I am not really including movies in my depiction here. I understand that comic books and animation are typically geared towards a younger audience, but in the past they have had no issue addressing topics such as race, feminism, substance abuse, etc. I also understand that superheroes are meant to represent more ideal humans, but isn’t there a place for some realism? Superheroes have killed before, but given how many villains they have, do they kill enough? No. All of the criminals in comic books and animation either go to jail or get put in asylums. Occasionally, they get vanished to another dimension, only to return at a later date. In the real world, superheroes would kill the villains or the villains would receive the death penalty. To bypass this, I am surprised that comic book writers don’t allow the villains to win more battles.

I believe part of the reason superheroes don’t kill villains is out of narcissism. My theory is that superheroes feel their existence would be meaningless without the villains they fight. They know and expect villains to break out of the prisons and asylums, yet they refuse to kill them anyways. Why is that? I believe it is because superheroes love receiving praise for their good deeds. They love the admiration they receive from the public. Without villains, superheroes would have nothing to do. They would just be people in silly costumes doing general police duties. They don’t want that. They want to be recognized as “heroes” and “superheroes”. It is how they view themselves. Realistically, they do view themselves as above the law and government. That is why they are not employed by any specific law enforcement organization most of the time.

I am not calling for writers to go on a villain killing spree. I just think they could do a better job of writing how villains are defeated. The prisons and asylums in comic books and animation are pathetic. If a superhero really wanted to make a difference, one of them should become a security guard and stop the villains from breaking out all of the time. Again, they probably feel such a job would be beneath them. They need a purpose in life. That purpose is to fight villains. It is not to protect the public and save lives. Superheroes would protect more people and save more lives if villains were dead. It all comes down to the psychology of a superhero. No villain, means no hero.

Why doesn’t the government step in and issue the death penalty for villains than? This is trickier psychology or rationale, so bear with me. The government has laws and procedures to follow. Even in reality, we do not give a huge number of people the death penalty. We just give them life in prison, with no parole. Reality’s prisons are much more secure though. The comic book and animation government’s policy is to try to cure or treat the villains. They want to be able to rehabilitate them, to show they are able to do something that superheroes cannot. These villains are different though. They are basically terrorists. They are okay with blowing up cities and killing hundreds of people. Don’t those kind of villains deserve the death penalty? Yes, but if no villains, means no superheroes, I believe the government is afraid to do something their heroes will not do. They are afraid to kill villains out of fear of how a superhero might react. A superhero could potentially get upset and become a villain or a superhero could get mad and incite a riot amongst the public. The possibilities are endless. The government does not give villains the death penalty, because they want the heroes to remain heroes. It is better to fight one enemy than two.
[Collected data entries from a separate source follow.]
According to PBEsol, rhombohedral nickel carbide has a density of 8.24 g cm⁻³, a formation energy ΔE$_{cp}$ relative to the most competing phases of 15 meV atom⁻¹ and a total DOS at the Fermi energy of 0.71 per eV per atom. Experimentally, Ni3C (trigonal, R-3c) has a density of 7.957 g/cm³.

At the r2SCAN+rVV10 level, SrGa2As2 (P2/m) shows a density of 5.20 g cm⁻³, a formation energy ΔE$_{cp}$ relative to the most competing phases of -23 meV atom⁻¹ and an E$_{coh}$ of 3.62 eV atom⁻¹. As measured, SrGa2As2 (P2/m) has a density of 5.175 g/cm³ (monoclinic, 200 K, X-ray density).

At the r2SCAN level, Sc2ZrAg (P4/mmm) shows a density of 5.49 g cm⁻³, a formation energy ΔE$_{cp}$ relative to the most competing phases of 30 meV atom⁻¹ and a total DOS at the Fermi energy of 0.99 per eV per atom.

At the r2SCAN+rVV10 level, Sc$_{2}$Se$_{3}$ (scandium(III) selenide) (#70) shows a density of 4.55 g cm⁻³, a formation energy ΔE$_{cp}$ relative to the most competing phases of -99 meV atom⁻¹ and an E$_{coh}$ of 5.28 eV atom⁻¹. Measurements on Sc2Se3 (Fddd) find a density of 4.55 g/cm³ (Sc2S3 type, orthorhombic, 298 K) and a cohesive energy of 4.91 eV per atom (heats of formation).

According to r2SCAN+rVV10, AgCd2InS4 (I-42m) has a density of 4.85 g cm⁻³, a formation energy ΔE$_{cp}$ relative to the most competing phases of 5 meV atom⁻¹ and an E$_{coh}$ of 3.25 eV atom⁻¹.

At the r2SCAN level, Zn$_{2}$GeO$_{4}$ (zinc germanate) (#148) shows a density of 4.78 g cm⁻³, a formation energy ΔE$_{cp}$ relative to the most competing phases of 8 meV atom⁻¹ and an E$_{coh}$ of 4.34 eV atom⁻¹. Experimentally, it has a density of 4.82 g/cm³ (hexagonal).

According to r2SCAN, K$_{3}$Nb(O$_{2}$)$_{4}$ (potassium tetraperoxoniobate) (#121) has a density of 3.12 g cm⁻³, a formation energy ΔE$_{cp}$ relative to the most competing phases of 96 meV atom⁻¹ and an E$_{coh}$ of 4.18 eV atom⁻¹.

At the r2SCAN level, HfTaC$_{2}$ (#166) shows a density of 13.57 g cm⁻³, a formation energy ΔE$_{cp}$ relative to the most competing phases of -15 meV atom⁻¹ and a total DOS at the Fermi energy of 0.27 per eV per atom. In experiments on Ta0.5Hf0.5C (alloy, rock salt, Fm-3m), the density is 13.6 g/cm³ (X-ray diffraction).

At the r2SCAN level, MgHg$_{2}$ (#139) shows a density of 10.84 g cm⁻³, a formation energy ΔE$_{cp}$ relative to the most competing phases of 19 meV atom⁻¹, an E$_{coh}$ of 1.01 eV atom⁻¹ and a total DOS at the Fermi energy of 0.25 per eV per atom.

According to PBEsol, Zr5AlSn2 (I4/mcm) has a density of 7.07 g cm⁻³, a formation energy ΔE$_{cp}$ relative to the most competing phases of -16 meV atom⁻¹ and a total DOS at the Fermi energy of 0.89 per eV per atom.

At the r2SCAN level, TaNb$_{3}$Ga$_{2}$C$_{2}$ (#156) shows a density of 8.99 g cm⁻³, a formation energy ΔE$_{cp}$ relative to the most competing phases of 6 meV atom⁻¹, an E$_{coh}$ of 6.62 eV atom⁻¹ and a total DOS at the Fermi energy of 0.41 per eV per atom.

At the r2SCAN+rVV10 level, SrRhP (#62) shows a density of 5.51 g cm⁻³, a formation energy ΔE$_{cp}$ relative to the most competing phases of 116 meV atom⁻¹, an E$_{coh}$ of 4.80 eV atom⁻¹ and a total DOS at the Fermi energy of 0.24 per eV per atom.

According to r2SCAN+rVV10, Cs$_{2}$Ag$_{2}$TiS$_{4}$ (#132) has a density of 4.46 g cm⁻³, a formation energy ΔE$_{cp}$ relative to the most competing phases of -53 meV atom⁻¹ and an E$_{coh}$ of 3.99 eV atom⁻¹.

At the optB88-vdW level, Ta$_{2}$NbSe$_{2}$S$_{4}$ (#8) shows a density of 6.57 g cm⁻³, a formation energy ΔE$_{cp}$ relative to the most competing phases of 16 meV atom⁻¹ and a total DOS at the Fermi energy of 0.89 per eV per atom.

According to r2SCAN+rVV10, MgTeO$_{4}$ (#14) has a density of 5.41 g cm⁻³, a formation energy ΔE$_{cp}$ relative to the most competing phases of -54 meV atom⁻¹ and an E$_{coh}$ of 4.46 eV atom⁻¹.

According to r2SCAN, Na$_{3}$Cu$_{3}$P$_{2}$ (#166) has a density of 3.65 g cm⁻³, a formation energy ΔE$_{cp}$ relative to the most competing phases of -17 meV atom⁻¹ and an E$_{coh}$ of 3.12 eV atom⁻¹.

According to r2SCAN, Tm$_{6}$Pd$_{2}$Al (#71) has a density of 9.36 g cm⁻³, a formation energy ΔE$_{cp}$ relative to the most competing phases of 13 meV atom⁻¹ and a total DOS at the Fermi energy of 0.63 per eV per atom.

At the r2SCAN+D4 level, 1T-silicon ditelluride shows a density of 5.58 g cm⁻³, a formation energy ΔE$_{cp}$ relative to the most competing phases of 131 meV atom⁻¹ and a total DOS at the Fermi energy of 0.49 per eV per atom. As measured, SiTe2 (phase not stated) has a density of 4.39 g/cm³.

At the r2SCAN level, YCu$_{2}$Si$_{2}$ (#139) shows a density of 5.80 g cm⁻³, a formation energy ΔE$_{cp}$ relative to the most competing phases of -100 meV atom⁻¹, an E$_{coh}$ of 4.88 eV atom⁻¹ and a total DOS at the Fermi energy of 0.23 per eV per atom.

According to r2SCAN+U, Mn$_{2}$FeTaO$_{6}$ (#146) has a density of 6.49 g cm⁻³ and a formation energy ΔE$_{cp}$ relative to the most competing phases of 7 meV atom⁻¹.

According to r2SCAN+rVV10, BaCa$_{2}$P$_{2}$ (#164) has a density of 3.04 g cm⁻³, a formation energy ΔE$_{cp}$ relative to the most competing phases of -37 meV atom⁻¹ and an E$_{coh}$ of 4.11 eV atom⁻¹.

According to r2SCAN, NaScO2 (R-3m) has a density of 2.94 g cm⁻³, a formation energy ΔE$_{cp}$ relative to the most competing phases of 286 meV atom⁻¹ and an E$_{coh}$ of 5.52 eV atom⁻¹.

According to r2SCAN, Y$_{3}$Cu$_{2}$Ga$_{9}$ (#71) has a density of 6.81 g cm⁻³, a formation energy ΔE$_{cp}$ relative to the most competing phases of 18 meV atom⁻¹, an E$_{coh}$ of 3.80 eV atom⁻¹ and a total DOS at the Fermi energy of 0.37 per eV per atom.

At the r2SCAN+D4 level, As$_{2}$Se (#164) shows a density of 5.51 g cm⁻³, a formation energy ΔE$_{cp}$ relative to the most competing phases of 30 meV atom⁻¹ and a total DOS at the Fermi energy of 0.07 per eV per atom.

At the r2SCAN+U level, CaMgO$_{2}$ (calcium magnesium oxide) (#166) shows a density of 3.48 g cm⁻³ and a formation energy ΔE$_{cp}$ relative to the most competing phases of 93 meV atom⁻¹.

According to r2SCAN, Y8Si11 (Imm2) has a density of 4.35 g cm⁻³, a formation energy ΔE$_{cp}$ relative to the most competing phases of 4 meV atom⁻¹, an E$_{coh}$ of 5.22 eV atom⁻¹ and a total DOS at the Fermi energy of 0.38 per eV per atom.

According to r2SCAN, Pt$_{2}$B (#194) has a density of 17.36 g cm⁻³, a formation energy ΔE$_{cp}$ relative to the most competing phases of 91 meV atom⁻¹, an E$_{coh}$ of 6.04 eV atom⁻¹ and a total DOS at the Fermi energy of 0.60 per eV per atom.

At the r2SCAN+rVV10 level, Sr3GaP3 (Cmce) shows a density of 3.82 g cm⁻³, a formation energy ΔE$_{cp}$ relative to the most competing phases of -47 meV atom⁻¹ and an E$_{coh}$ of 3.98 eV atom⁻¹.

According to r2SCAN, Ti$_{3}$NbC$_{4}$ (#166) has a density of 5.66 g cm⁻³, a formation energy ΔE$_{cp}$ relative to the most competing phases of 13 meV atom⁻¹, an E$_{coh}$ of 7.28 eV atom⁻¹ and a total DOS at the Fermi energy of 0.24 per eV per atom.

At the r2SCAN level, Li$_{2}$TeO$_{4}$ (lithium tellurate) (#91) shows a density of 4.51 g cm⁻³, a formation energy ΔE$_{cp}$ relative to the most competing phases of -51 meV atom⁻¹ and an E$_{coh}$ of 4.08 eV atom⁻¹. Experiment gives Li2TeO4 (P4122) a density of 4.48 g/cm³ (tetragonal, distorted inverse spinel, measured density).

According to r2SCAN, MoRu$_{8}$ (#139) has a density of 12.11 g cm⁻³, a formation energy ΔE$_{cp}$ relative to the most competing phases of 139 meV atom⁻¹, an E$_{coh}$ of 6.11 eV atom⁻¹ and a total DOS at the Fermi energy of 1.08 per eV per atom.

According to r2SCAN, IrAsS (#29) has a density of 10.13 g cm⁻³, a formation energy ΔE$_{cp}$ relative to the most competing phases of -166 meV atom⁻¹ and an E$_{coh}$ of 5.02 eV atom⁻¹. Experiment gives IrAsS (pyrite-type derivative) a density of 10.23 g/cm³ (298 K, X-ray density).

What does this all mean though? It means that superheroes and villains and the government all have a very symbiotic relationship. They all need each other for their universe to exist and to have some semblance of order. That order may involve chaos every once in a while, but things eventually sort themselves out when a hero saves the day. It also means that without villains, there would be no stories for comic book and animation writers to tell. They are just trying to keep a job and entertain their readers. Knowing that, I guess this really means I probably put too much thought into this. Oh well.